Glover, one of the Artemis II astronauts and a U.S. Navy captain, embarked the USS Somerset for Underway Recovery Test 12. “This puts my two loves together, space and the Navy. I am really in my happy place here,” he said in a Naval Base San Diego news release.

In 2022, Artemis I, the test flight with an uncrewed Orion craft orbiting the moon, performed beyond expectations, Love told The Center Square. The 57-year-old astronaut served as a CapCom, the person in Mission Control at the Johnson Space Center in Houston who communicates with the astronauts, for the mission even though there wasn’t anyone aboard. It was a practice for Artemis II, during which Love will be the lead CapCom communicating with the crew as they head to the moon, orbit it and return to Earth.

“Ten days into Artemis I, people were trolling the halls of the Johnson Space Center, banging on doors, looking for more things we could test on that spacecraft because it passed all its planned tests with flying colors,” said Love, who served on a 2008 space shuttle Atlantis mission to the International Space Station. “We came up with a dozen or more brand new tests we could perform on that spacecraft.”

The computers used during the Artemis II mission will be much more sophisticated than those during the Apollo missions in the 1960s and ‘70s, Love said.

But engines and thrusters haven’t changed much since the day Neil Armstrong became the first astronaut to step on the moon, Love said. “In some areas, we’ve made incredible leaps. In some areas, we’re still in 1969.”
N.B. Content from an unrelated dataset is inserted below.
Cl (half of it from InF₃ alone) and 0.33 eV (35%) for 4 reactions that form gaseous acetylacetonates. In the first two groups its values mostly lie above the enthalpies. On r²SCAN+rVV10's structures the four shares were 4, 8, 50 and 52% in HSE06-D3(BJ); 11, 10, 39 and 46% in rev-vdW-DF2; 43, 42, 41 and 53% in RPBE; 4, 5, 35 and 24% in ωB97M-V.", "Energies are electronic ones, extrapolated to no smearing, with no zero-point, thermal or entropy terms and no spin–orbit coupling. They hold for this slab and coverage, and the slab's size wasn't varied for this case.", "These are differences between minima. No barrier was calculated, nor any decomposition of the ligands, and each gas is the one written molecule, though some would condense or form larger ones."], "values": [{"quantity": "energy to take up the last ligand from its acid", "definition": "[the surface with 1 CH₃ on its Ca atom and 1 F fewer] + CH₄ → [the surface with 2 CH₃ on its Ca atom and 2 F fewer] + HF", "eV": {"r²SCAN+rVV10": 3.23, "HSE06-D3(BJ)": 3.07, "rev-vdW-DF2": 3.16, "RPBE": 3.25, "ωB97M-V": 3.15}, "agreement": "The 4 methods with dispersion agree on the sign, and span 0.16 eV, or 5% of r²SCAN+rVV10's value. RPBE, without dispersion, has the same sign as r²SCAN+rVV10."}, {"quantity": "energy for the atom to leave with its ligands", "definition": "[the surface with 2 CH₃ on its Ca atom and 2 F fewer] → [the surface without its Ca atom and 2 F] + Ca(CH₃)₂", "eV": {"r²SCAN+rVV10": 5.73, "HSE06-D3(BJ)": 5.67, "rev-vdW-DF2": 5.09, "RPBE": 3.67, "ωB97M-V": 5.76}, "agreement": "The 4 methods with dispersion agree on the sign, and span 0.67 eV, or 12% of r²SCAN+rVV10's value. RPBE, without dispersion, has the same sign as r²SCAN+rVV10."}, {"quantity": "energy for the atom to leave as its plain halide", "definition": "[the starting surface] → [the surface without its Ca atom and 2 F] + CaF₂", "eV": {"r²SCAN+rVV10": 6.55, "HSE06-D3(BJ)": 6.46, "rev-vdW-DF2": 5.92, "RPBE": 4.75, "ωB97M-V": 6.66}, "agreement": "The 4 methods with dispersion agree on the sign, and span 0.74 eV, or 11% of r²SCAN+rVV10's value. RPBE, without dispersion, has the same sign as r²SCAN+rVV10."}, {"quantity": "energy of the whole removal from this site", "definition": "[the starting surface] + 2 CH₄ → [the surface without its Ca atom and 2 F] + Ca(CH₃)₂ + 2 HF", "eV": {"r²SCAN+rVV10": 12.17, "HSE06-D3(BJ)": 11.8, "rev-vdW-DF2": 11.4, "RPBE": 10.13, "ωB97M-V": 12.06}, "agreement": "The 4 methods with dispersion agree on the sign, and span 0.77 eV, or 6% of r²SCAN+rVV10's value. RPBE, without dispersion, has the same sign as r²SCAN+rVV10."}, {"quantity": "energy of the whole removal from the bulk crystal", "definition": "[one Ca atom's share of the bulk crystal] + 2 CH₄ → Ca(CH₃)₂ + 2 HF", "eV": {"r²SCAN+rVV10": 10.23, "HSE06-D3(BJ)": 9.91, "rev-vdW-DF2": 9.6, "RPBE": 8.58, "ωB97M-V": 10.0}, "agreement": "The 4 methods with dispersion agree on the sign, and span 0.63 eV, or 6% of r²SCAN+rVV10's value. RPBE, without dispersion, has the same sign as r²SCAN+rVV10."}, {"quantity": "energy to take up the last ligand from another reagent", "definition": "[the surface with 1 CH₃ on its Ca atom and 1 F fewer] + Al(CH₃)₃ → [the surface with 2 CH₃ on its Ca atom and 2 F fewer] + AlF(CH₃)₂", "eV": {"r²SCAN+rVV10": 1.06, "HSE06-D3(BJ)": 1.03, "rev-vdW-DF2": 1.05, "RPBE": 1.19, "ωB97M-V": 1.04}, "agreement": "The 4 methods with dispersion agree on the sign, and span 0.03 eV, or 3% of r²SCAN+rVV10's value. RPBE, without dispersion, has the same sign as r²SCAN+rVV10."}, {"quantity": "energy of the whole removal from this site by that reagent", "definition": "[the starting surface] + 2 Al(CH₃)₃ → [the surface without its Ca atom and 2 F] + Ca(CH₃)₂ + 2 AlF(CH₃)₂", "eV": {"r²SCAN+rVV10": 7.83, "HSE06-D3(BJ)": 7.72, "rev-vdW-DF2": 7.19, "RPBE": 6.01, "ωB97M-V": 7.83}, "agreement": "The 4 methods with dispersion agree on the sign, and span 0.64 eV, or 8% of r²SCAN+rVV10's value. RPBE, without dispersion, has the same sign as r²SCAN+rVV10."}], "notes": ["In the search for the surface with 2 CH₃ on its Ca atom and 2 F fewer, the learned potential met a form 2.82 eV below its own lowest, in which a ligand broke up or bonded to another atom than a metal's, and which DFT didn't calculate. That potential is unreliable where electrons pass to such a metal: it put a hydride on ZrF₄ 2.2 eV lower with its H moved to an F, which in r²SCAN+rVV10 is 2.7 eV higher.", "With 2 CH₃, a form with a ligand on a neighbouring atom may lie lower."], "states": {"about": "All of these are r²SCAN+rVV10's, unless a key names another method. An atom's number is its place in the cell, and a bonded neighbour is any atom within about 1.3 times the sum of the covalent radii. A slab's gap and edges are those of the whole thin slab at its k-points, surface states and underside included, so they aren't the material's own. Where a molecule has no bound empty level, its LUMO is a state of its box. The dipole is the whole cell's, and is positive where its positive end is on top. Numbers differ from state to state. Positions are those of the reacting atom, its ligands and their bonded neighbours, or of the atoms around a vacancy, with the vacuum along +z.", "each": [{"state": "the starting surface", "formula": "Ca₃₆F₇₂", "bonded_neighbours_Å": {"Ca16": "F64 2.33, F96 2.35, F65 2.35, F86 2.35, F84 2.35, F67 2.35, F87 2.35"}, "bonds_that_tie_it_to_the_surface_Å": {"Ca16": [2.33, 2.35, 2.35, 2.35, 2.35, 2.35, 2.35]}, "bader_charges_e": {"Ca16": 1.7}, "gap_eV": {"r²SCAN+rVV10": 7.54, "HSE06-D3(BJ)": 8.63}, "band_edges_from_the_vacuum_eV": {"r²SCAN+rVV10": {"highest_filled": -8.5, "lowest_empty": -0.96}, "HSE06-D3(BJ)": {"highest_filled": -9.56, "lowest_empty": -0.93}}, "dipole_e_Å": 0.03, "positions_Å": "Ca16 9.95 9.58 13.05;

The four astronauts on the Orion craft will have a cramped voyage, as did the three astronauts on each Apollo mission, Love said, looking at the mockup capsule near him. “Apollo was about 4 meters in diameter. We’re about 5 meters in diameter.”
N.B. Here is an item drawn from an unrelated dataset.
[{"charge": "+2", "unpaired_electrons": 0, "lowest_of_the_charges_tried_at_fermi_levels": "below 1.96 eV", "formation_energy_in_hse06_ev": -2.15, "formation_energy_in_r2scan_ev": -0.97, "correction_included_in_hse06_ev": 0.12, "O_atoms_that_moved_over_1.2_angstrom_and_may_have_moved_the_defect": 3, "unpaired_electrons_tried_in_either_method": [0], "starts": {"HSE06": 1, "r²SCAN": 14}, "largest_force_ev_per_angstrom": 0.036, "relaxed_positions_of_atoms_that_moved_over_0.15_angstrom": {"O1": [2.03, 4.72, 9.03], "O3": [2.05, 2.83, 11.23], "O5": [1.31, 1.99, 5.42], "O8": [3.58, 2.26, 4.03], "O9": [1.14, 11.98, 7.44], "O11": [8.81, 5.98, 3.19], "O13": [3.98, 6.14, 3.11], "O14": [11.53, 0.13, 2.91], "O16": [11.43, 4.9, 3.87], "O17": [0.8, 2.82, 7.93], "O18": [10.61, 1.7, 8.44], "O20": [2.68, 4.68, 5.27], "O23": [9.05, 9.52, 4.19], "O24": [7.82, 1.55, 8.51], "O26": [10.61, 2.54, 3.66], "O29": [0.39, 8.5, -0.06], "O34": [3.26, 10.91, 8.57], "O36": [0.57, 5.86, 11.11], "O37": [11.34, 3.77, 1.26], "O40": [1.03, 10.51, 9.85], "O41": [5.1, 10.15, 6.76], "O44": [7.6, 7.82, 6.36], "O45": [4.39, 9.02, 2.38], "O49": [3.89, 0.65, 6.22], "O52": [3.33, 1.59, 8.64], "O54": [4.65, 6.03, 9.08], "O56": [2.59, 7.79, 10.27], "O57": [3.39, 5.58, 0.23], "O58": [3.11, 0.3, 11.13], "O59": [1.65, 4.88, 2.65], "O63": [9.01, 0.75, 2.4], "O67": [12.15, 8.95, 2.65], "Te70": [9.98, 0.77, 3.98], "Te76": [12.31, 4.92, 7.61], "Te78": [4.26, 9.89, 5.08], "Te79": [1.79, 0.48, 9.42], "Te80": [2.19, 7.06, 0.52], "Te81": [5.54, 7.34, 3.6], "Te83": [3.04, 2.53, 5.8], "Te84": [0.39, 3.3, 3.1], "Te88": [11.06, 7.14, 9.95], "Te89": [11.62, 1.73, 6.78], "Te90": [3.2, 3.93, 10.25], "Te92": [4.5, 0.16, 7.97], "Te96": [12.07, 10.71, -0.13], "Te97": [2.32, 6.0, 4.04], "Te101": [11.24, 2.67, 10.78]}}, {"charge": "+1", "unpaired_electrons": 1, "carriers": "on or beside the defect", "formation_energy_in_hse06_ev": 0.27, "formation_energy_in_r2scan_ev": 0.93, 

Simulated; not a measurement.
{"material": "amorphous Y₀.₉Ge₀.₁O₁.₅₅ on 4H-SiC", "family": "amorphous insulators on GaN and silicon carbide", "design": {"channel": "4H-SiC", "host": "Y", "guest": "Ge", "share": 0.1, "nitrogen": 0}, "what": "one periodic stack of amorphous Y₀.₉Ge₀.₁O₁.₅₅ and 4H-SiC(0001), with two interfaces", "formula": "Y34C120Ge4H24O71Si120", "method": "Quenched from the melt with the learned potential PET-MAD, and partly relaxed in r²SCAN with the channel's inner planes held. The barriers use this stack's line-up, HSE06 edges for the channel, and dielectric-dependent PBE0 edges for the vibrating glass. The channel is two mirrored halves, whose backs are capped with hydrogen and face each other across a gap.", "check_against_measurements": {"summary": "Barriers for holes were compared with 18 photoemission values from three groups, mostly of simple oxides on GaN. A change of insulator within one group's values was 0.63 eV off, against 1.03 eV for predicting no change, but among the metal oxides alone it was hardly better than predicting no change. Barriers for electrons failed the same check (1.6 eV off, no better than no change), and oxynitrides, the interface's own dipole and the other properties are unchecked.", "properties": {"barrier for holes": {"bar": "missed, with an error in a change of 0.63 eV, where 0.5 was allowed and predicting no change gives 1.03", "least_change_taken_as_resolved": "0.65 eV"}}, "failed": {"barrier for electrons": "an error in a change of 1.63 eV, against a bar of 0.50 and 1.60 for predicting no change"}}, "known_limit": "Against 12 measured cases on GaN and SiC, ten of this method's conduction edges were within about 0.8 eV, as often high as low. MgO's was about 3 eV too low, and that of an oxide of Al and Ti 1.5 eV too high. So a change in the barrier for electrons between insulators was no better than predicting none.", "caveats": ["By our own rule, a cell is partly crystallised if its cations' strongest Bragg peak is over half a perfect crystal's. Glassy ones have 0.15 to 0.4 of it, and some lie between.", "The hybrid's gaps of these glasses can miss those of real films by about 2 eV either way. Silica's is 9.9 eV against a measured 8.9 (Afanas'ev and Stesmans, 2000), and MgO's barriers on GaN are 2.3 eV for holes and 0.1 for electrons, against a measured 1.2 and 2.8 (Supardan and colleagues, 2019)."], "quench_ps": 13.8, "partly_crystallised": false, "strongest_bragg_peak_of_the_cations": 0.355, "barriers_ev": {"electrons": null, "holes": null}, "r2scan_gap_at_one_k_point_ev": 0.007, "largest_force_left_ev_angstrom": 0.03, "structure_from_learned_potential": {"lattice_angstrom": [[9.228, 5.328, 0.0], [-9.228, 5.328, 0.0], [0.0, 0.0, 45.511]], "sites_fractional": [["Si", 0.002, 0.4961, 0.6031], ["Si", 0.1689, 0.8325, 0.6029], ["Si", 0.0, 0.0053, 0.6025], ["Si", 0.1714, 0.3344, 0.6011], ["Si", 0.3365, 0.6693, 0.6021], ["Si", 0.3301, 0.1645, 0.6029], ["Si", 0.5078, 0.5035, 0.6025], ["Si", 0.6701, 0.8331, 0.602], ["Si", 0.5001, 0.0036, 0.6017], ["Si", 0.6654, 0.3322, 0.6045], ["Si", 0.8389, 0.6694, 0.6038], ["Si", 0.8266, 0.1607, 0.6025], ["C", 0.167, 0.665, 0.5887], ["C", 0.3323, 0.9991, 0.5881], ["C", 0.1674, 0.1673, 0.5877], ["C", 0.3385, 0.503, 0.5883], ["C", 0.5028, 0.8359, 0.5885], ["C", 0.5002, 0.3325, 0.5893], ["C", 0.6726, 0.6683, 0.5882], ["C", 0.8329, 0.9998, 0.5877], ["C", 0.6665, 0.1691, 0.5881], ["C", 0.8346, 0.4997, 0.5899], ["C", 0.0027, 0.8362, 0.5893], ["C", 0.9991, 0.3292, 0.5888], ["Si", 0.1665, 0.6663, 0.5472], ["Si", 0.3328, 0.9998, 0.547], ["Si", 0.1667, 0.1665, 0.5468], ["Si", 0.3345, 0.5006, 0.547], ["Si", 0.5005, 0.8338, 0.5471], ["Si", 0.5001, 0.333, 0.5475], ["Si", 0.668, 0.6669, 0.547], ["Si", 0.8332, 0.0, 0.5468], ["Si", 0.6667, 0.1675, 0.547], ["Si", 0.8332, 0.4998, 0.5478], ["Si", 0.0003, 0.8338, 0.5475], ["Si", 0.9994, 0.3324, 0.5472], ["C", 0.1667, 0.5, 0.5331], ["C", 0.3333, 0.8333, 0.5331], ["C", 0.1667, 1.0, 0.5331], ["C", 0.3333, 0.3333, 0.5331], ["C", 0.5, 0.6667, 0.5331], ["C", 0.5, 0.1667, 0.5331], ["C", 0.6667, 0.5, 0.5331], ["C", 0.8333, 0.8333, 0.5331], ["C", 0.6667, 1.0, 0.5331], ["C", 0.8333, 0.3333, 0.5331], ["C", 0.0, 0.6667, 0.5331], ["C", 0.0, 0.1667, 0.5331], ["Si", 0.1667, 0.5, 0.4915], ["Si", 0.3333, 0.8333, 0.4915], ["Si", 0.1667, 1.0, 0.4915], ["Si", 0.3333, 0.3333, 0.4915], ["Si", 0.5, 0.6667, 0.4915], ["Si", 0.5, 0.1667, 0.4915], ["Si", 0.6667, 0.5, 0.4915], ["Si", 0.8333, 0.8333, 0.4915], ["Si", 0.6667, 1.0, 0.4915], ["Si", 0.8333, 0.3333, 0.4915], ["Si", 0.0, 0.6667, 0.4915], ["Si", 0.0, 0.1667, 0.4915], ["C", 0.1667, 0.6667, 0.4776], ["C", 0.3333, 0.0, 0.4776], ["C", 0.1667, 0.1667, 0.4776], ["C", 0.3333, 0.5, 0.4776], ["C", 0.5, 0.8333, 0.4776], ["C", 0.5, 0.3333, 0.4776], ["C", 0.6667, 0.6667, 0.4776], ["C", 0.8333, 0.0, 0.4776], ["C", 0.6667, 0.1667, 0.4776], ["C", 0.8333, 0.5, 0.4776], ["C", 0.0, 0.8333, 0.4776], ["C", 0.0, 0.3333, 0.4776], ["Si", 0.1667, 0.6667, 0.4362], ["Si", 0.3333, 0.0, 0.4362], ["Si", 0.1667, 0.1667, 0.4362], ["Si", 0.3333, 0.5, 0.4362], ["Si", 0.5, 0.8333, 0.4362], ["Si", 0.5, 0.3333, 0.4362], ["Si", 0.6667, 0.6667, 0.4362], ["Si", 0.8333, 0.0, 0.4362], ["Si", 0.6667, 0.1667, 0.4362], ["Si", 0.8333, 0.5, 0.4362], ["Si", 0.0, 0.8333, 0.4362], ["Si", 0.0, 0.3333, 0.4362], ["C", 1.0, 0.5, 0.4225], ["C", 0.1667, 0.8333, 0.4225], ["C", 0.0, 0.0, 0.4225], ["C", 0.1667, 0.3333, 0.4225], ["C", 0.3333, 0.6667, 0.4225], ["C", 0.3333, 0.1667, 0.4225], ["C", 0.5, 0.5, 0.4225], ["C", 0.6667, 0.8333, 0.4225], ["C", 0.5, 1.0, 0.4225], ["C", 0.6667, 0.3333, 0.4225], ["C", 0.8333, 0.6667, 0.4225], ["C", 0.8333, 0.1667, 0.4225], ["Si", 1.0, 0.5, 0.3808], ["Si", 0.1667, 0.8333, 0.3808], ["Si", 0.0, 0.0, 0.3808], ["Si", 0.1667, 0.3333, 0.3808], ["Si", 0.3333, 0.6667, 0.3808], ["Si", 0.3333, 0.1667, 0.3808], ["Si", 0.5, 0.5, 0.3808], ["Si", 0.6667, 0.8333, 0.3808], ["Si", 0.5, 1.0, 0.3808], ["Si", 0.6667, 0.3333, 0.3808], ["Si", 0.8333, 0.6667, 0.3808], ["Si", 0.8333, 0.1667, 0.3808], ["C", 0.1667, 0.6667, 0.367], ["C", 0.3333, 0.0, 0.367], ["C", 0.1667, 0.1667, 0.367], ["C", 0.3333, 0.5, 0.367], ["C", 0.5, 0.8333, 0.367], ["C", 0.5, 0.3333, 0.367], ["C", 0.6667, 0.6667, 0.367], ["C", 0.8333, 0.0, 0.367], ["C", 0.6667, 0.1667, 0.367], ["C", 0.8333, 0.5, 0.367], ["C", 0.0, 0.8333, 0.367], ["C", 0.0, 0.3333, 0.367], ["H", 0.1667, 0.6667, 0.3435], ["H", 0.3333, 0.0, 0.3435], ["H", 0.1667, 0.1667, 0.3435], ["H", 0.3333, 0.5, 0.3435], ["H", 0.5, 0.8333, 0.3435], ["H", 0.5, 0.3333, 0.3435], ["H", 0.6667, 0.6667, 0.3435], ["H", 0.8333, 0.0, 0.3435], ["H", 0.6667, 0.1667, 0.3435], ["H", 0.8333, 0.5, 0.3435], ["H", 0.0, 0.8333, 0.3435], ["H", 0.0, 0.3333, 0.3435], ["Si", 0.9969, 0.5025, 0.9997], ["Si", 0.1594, 0.8308, 0.0014], ["Si", 0.0029, 0.004, 0.999], ["Si", 0.1684, 0.3396, 0.9964], ["Si", 0.334, 0.6727, 0.9984], ["Si", 0.3333, 0.1701, 0.0002], ["Si", 0.5021, 0.5053, 0.9983], ["Si", 0.6651, 0.8379, 0.9986], ["Si", 0.4951, 0.0048, 0.0], ["Si", 0.663, 0.3364, 0.9999], ["Si", 0.8348, 0.6723, 0.0019], ["Si", 0.8309, 0.1683, 0.9983], ["C", 0.1646, 0.6665, 0.0138], ["C", 0.3272, 0.9999, 0.0142], ["C", 0.1669, 0.1727, 0.013], ["C", 0.3341, 0.5043, 0.0122], ["C", 0.4996, 0.8378, 0.0134],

Reasons for returning to the moon include science, engineering and the continuation of NASA’s successful collaboration with international partners, Love said.

“The real reason is it’s really cool,” he said with a grin.

Love added that scientists can learn a lot about Earth by going to the moon, which, according to theory, was formed from the planet’s mantle.

Pieces of the mantle can’t be retrieved on Earth, but 4-million-year-old rocks are lying around on the moon, Love said.

Douglas told The Center Square that going back to the moon is a necessary stepping stone before NASA sends astronauts to Mars. He gestured with his hands as he talked excitedly about future elements of the Artemis program such as the Gateway Space Station, which will be placed in the moon’s orbit. Plans also call for a lunar base.

“We’ll figure out how to do things in microgravity and very low gravity,” Douglas said.

Artemis III in 2027 will bring astronauts onto the moon, this time not in the Sea of Tranquility, the site near the moon’s equator where Apollo 11 landed, but on the South Pole, where Douglas said sunlight will be constant.

“It’s a new challenge,” the astronaut said with another big grin.